A Summary and Significance of the Berlin Conference of 1884-85

Impact of Berlin conference on Africa
Here is a look at the significance of the Berlin Conference of 1884-85. This conference was organized by the first Chancellor of unified Germany, Otto von Bismarck.
The 'Plan B'
Otto von Bismarck would come up with a backup plan, in case his original plans did not work out. Such a backup plan was known as 'The Bismarck Plan' and which later became famous as the 'Plan B'.
During the 19th century, Africa was being seen as a source of untapped natural resources by the colonial powers of Europe. Europe had made contact with Africa in the 15th century and yet their focus was mainly on the slave trade that was finally banned in 1807 by Great Britain. This ban, however, did not deter others from continuing with slave trade.

Till the 1870s, hardly any part of Africa had been under colonial occupation. After the respective unification of Germany and Italy, there was a race to bring maximum parts of Africa under European rule. Before this race for colonization, mostly the coastal areas were colonized, this changed in a matter of a few years. By the end of the 19th century, all of Africa had come under European occupation, except for Ethiopia and Liberia. Ethiopia was successful in evading Italian invasion and Liberia that was formed by freed American slaves, were the only African nations that were free at the turn of the 20th century.
Purpose of the Berlin Conference
Otto von bismarck
Otto von Bismarck
During the colonial expansion, there were territorial claims of the colonists that overlapped. To resolve these claims and to establish control over the trade in African continent, a conference was called by Portugal and it was arranged by Germany. This conference was held at Berlin residence of the German Chancellor, Otto von Bismarck, in the year 1884-85.
This conference, known as the Berlin Conference, was attended by the diplomats of the Austro-Hungarian Empire, Belgium, Denmark, France, Holland, Italy, Portugal, Russia, Spain, Sweden, United Kingdom, Germany, the Netherlands, Turkey, and the United States of America.
Of all the nations, France, Germany, Great Britain, and Portugal clearly steered the outcome of the conference. The United States of America was also supposed to participate but ultimately did not. However, there was no representation from the African countries.
Summary of the Berlin Conference
The conference commenced from 15th November, 1984. The colonists would be given charge of their colonies, only if they were in a position to maintain their hold over it. No European nation would have any restrictions for trade in the African continent and the same was to hold true for the coastline of Africa. No extra tax was to be imposed on goods that were imported or exported other than the one that was in interest of trade.
The imports in the region were to be free of excise for the next 20 years. The colonists were also supposed to look after the various tribes in the region under their control along with their religion and religious institutions, and slave trade was to be banned completely.
The Berlin Conference had established the river basins of Niger and Congo as free routes for international trade. The territorial claims were to be submitted to a Conference of States and the claims were established only after this conference had agreed on them. As an outcome of this conference, Congo would not only become a Belgian colony, it would come under the private domain of the Belgian King. It was also decided upon to maintain the neutrality of the African continent in case of a war.
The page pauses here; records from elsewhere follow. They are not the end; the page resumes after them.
Crystal record: LuScMn2Ru2Si2Ge2 (P2)

This crystal was built from ScMnRuSi2 (I-4m2) by replacing 50% of the Sc by Lu in an ordered pattern, then making a 2 + 2 superlattice of Si and Ge (001) planes ({110} on the underlying tetragonal axes).

Our DFT code relaxed the cell in r2SCAN, with our DFT code's soft PAW datasets, plane waves to 500 eV, Gaussian smearing of 0.1 eV. That geometry also served for the hybrid HSE06 (our DFT code).

Computing times, on virtual CPUs of a shared AMD EPYC server
Method | k-points | One run
r2SCAN (our DFT code) | 7×7×3 | 2.7 min on 6 CPUs
r2SCAN (VASP) | 7×7×3 | not given
r2SCAN (our DFT code, second run) | 7×7×3 | 2.5 min on 4 CPUs
HSE06 (our DFT code) | 7×7×3 | 3.5 min on 16 CPUs
PBEsol+DMFT (w2dynamics) | 8×6×4 | not given
One run is the wall time to compute the 20-atom cell from scratch, at fixed geometry with those k-points, plus any analysis of its bands, orbitals and charges, which differs between methods. DMFT's k-points and times are for primitive cells, which can have fewer atoms, and one run covers its bands and all the iterations of its loop.

r2SCAN tends to overstate a metal's moments. The formation energy's elemental references include antiferromagnetic fcc Mn. HSE06 tends to make a metal's bands too wide and its moments too large, so a GGA is often nearer to measurement. The density of states is a broadened average over interpolated bands, and can be 20% or more from the value at the Fermi level itself. Bulk LuScMn2Ru2Si2Ge2 (2 + 2 superlattice) was computed with parallel spins. At its relaxed geometry under PBEsol, the lower of two antiparallel starts ends about 70 meV per magnetic atom higher, and no other order was tried. That test may not hold for r2SCAN, which finds much larger moments.

Property | r2SCAN | HSE06
Formation energy (eV/atom) | −0.683 | n/a
Spin moment per atom (μB) | 0.58 | 0.61
Volume per atom (Å³) | 16.11 | n/a
Density of states within 0.4 eV of E_F (states/eV per atom) | 0.37 | 0.30

It has no band gap in r2SCAN. It has none in HSE06 either. OptPBE-vdW in the program VASP disagrees on the density of states within 0.4 eV of E_F, giving 0.50 states/eV per atom. Dynamical mean-field theory (PBEsol+DMFT in w2dynamics; U = 6 eV and J = 0.76 eV on Mn d; U = 4.7 eV and J = 0.62 eV on Ru d; no 4f states) describes the paramagnet at 600 K. Such results depend on U and J. The paramagnet is a bad metal, in which d electrons of Mn scatter too strongly to form quasiparticles, so it has no mass enhancement. It has unscreened d moments of up to 2.8 μB.

At 0 K, the machine-learned potential MACE-MPA-0 finds no imaginary vibration in a supercell of 80 atoms.

The crystal is monoclinic, P2 (No. 3), with a = 5.556 Å, b = 11.144 Å, c = 5.900 Å, β = 118.1°. Its sites are Ge 2e (0.616, 0.0023, 0.233), 2e (0.116, 0.7479, 0.232); Si 2e (0.615, 0.4978, 0.231), 2e (0.115, 0.2521, 0.230); Lu 1a (0, 0.0038, 0), 1a (0, 0.4967, 0); Sc 1c (1/2, 0.7449, 0), 1c (1/2, 0.2543, 0); Mn 1d (1/2, 0.8743, 1/2), 1d (1/2, 0.3744, 1/2), 1b (0, 0.6209, 1/2), 1b (0, 0.1305, 1/2); Ru 1b (0, 0.8745, 1/2), 1b (0, 0.3745, 1/2), 1d (1/2, 0.6185, 1/2), 1d (1/2, 0.1326, 1/2).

The African continent in most parts was under the control of traditional and local leaders. This meet resulted in bringing the whole of African continent under colonial rule. The borders that were established as a result of this meet were purely based on the political or administrative needs of the colonial powers. Great Britain had control over the modern-day territories of Egypt, Sudan, Uganda, Kenya, South Africa, Zambia, Zimbabwe, and Botswana along with Nigeria and Ghana. France exercised control over most of Western Africa that extended from Mauritania to Chad and Gabon, this included a major part of the 'Sahara' desert. Belgium, under King Leopold II, had under its control the Democratic Republic of Congo. Whereas, Mozambique and Angola became a part of the Portuguese colonies. Italy had Somalia and some parts of Ethiopia under its control. Namibia and Tanzania were under German control. The Spanish colony in Equatorial Guinea was one of the smallest.
Significance of the Berlin Conference, 1884-85
The African continent was randomly divided in about fifty countries. These did not take into factor any geographical factors or ethnicity. This forced apart people coming from a same background and belief system, whereas, in some cases, it compelled people from different school of thoughts to stick together.

Repercussions of this partition can be felt in modern Africa even today as these boundaries have more or less remained the same even after decolonization that had begun in Africa in the 1960s. This has resulted into infusion of violence and turmoil in the African continent. The Democratic Republic of Congo, that was under the domain of the Belgian king, saw nearly half of its population perishing under the King's rule. The European powers had failed to maintain the neutral status of Africa and it had been a theater to quite a few wars during the two World Wars.
This conference was seen as an attempt to establish the reach of the colonial powers of Europe over the African continent, though in a peaceful way. Yet, after this meet in Germany, a few wars had taken place to establish the power domains. This conference, where the sphere of influence of each European rule was to be determined, lasted for three months and it concluded in February 1885. It paved way for the colonists, through mutual understanding, to employ the natural resources that the African continent was blessed with.